_Work instruction_
Show all the lines in the data below that include the word "optical".

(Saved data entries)
-----
We ran SevenNet-0 (machine-learned potential) on Sb_Al[0] in GaAlSb2 (R3m) (28-atom simulation cell, with respect to the elemental phases) and found that its defect formation enthalpy ΔHf is 1.0 eV.
We ran PBEsol on Ta2NbWO8 (P-1) and found that its volumetric mass density is 9.215 g/cm^3, its mean nearest-neighbour (NN) spacing is 2.000 Å, its a-axis length is 4.948 Å, its cell parameter along the b axis is 5.633 Å, its length of lattice vector c is 5.698 Å and its mean interatomic distance between niobium and its 6 nearest neighbouring atoms is 2.059 Å.
We ran PBE on the (11-20) surface of anti-CdCl2-type Y2C (t_film = 7.2 Å) and found that its electronic density of states near the Fermi level (within about 0.2 eV) is 0.893 states/eV per atom.
We ran PET-OMat-S (machine-learned potential) on the (010) surface of Ge2SeTe (Cm) (t_film = 8.1 Å) and found that its surface energy per unit area is 0.2 J m⁻².
When an isolated sheet of SnGeBi4Te8 (C2/m) (thickness of 2 layers) is calculated with LDA, the electron affinity χ is 4.3 eV.
Measurements on undoped YTaO4 (phase not stated) find an optical gap of 5.1 eV (absorbance spectrum). When N_O (next to 3 O, 2 Ta and 2 Y) in YTaO4 (P2_1) (substitution level 1/16) is calculated with PBEsol, the theoretical largest gap near EF is 2.190 eV and the theoretical energy gap between occupied and unoccupied states is 0.680 eV.
Experiment gives bulk CdMnTe2 (alloy, F-43m) a band gap of 2.1 eV (293 K, optical absorption edge). When the (11-20) surface of CdMnTe2 (P3m1) (t_film = 6.8 Å) is calculated with HSE06 (remark: not the ground state), the theoretical band gap is 2.1 eV.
-----
_Completed exercise_
Measurements on undoped YTaO4 (phase not stated) find an optical gap of 5.1 eV (absorbance spectrum). When N_O (next to 3 O, 2 Ta and 2 Y) in YTaO4 (P2_1) (substitution level 1/16) is calculated with PBEsol, the theoretical largest gap near EF is 2.190 eV and the theoretical energy gap between occupied and unoccupied states is 0.680 eV.
Experiment gives bulk CdMnTe2 (alloy, F-43m) a band gap of 2.1 eV (293 K, optical absorption edge). When the (11-20) surface of CdMnTe2 (P3m1) (t_film = 6.8 Å) is calculated with HSE06 (remark: not the ground state), the theoretical band gap is 2.1 eV.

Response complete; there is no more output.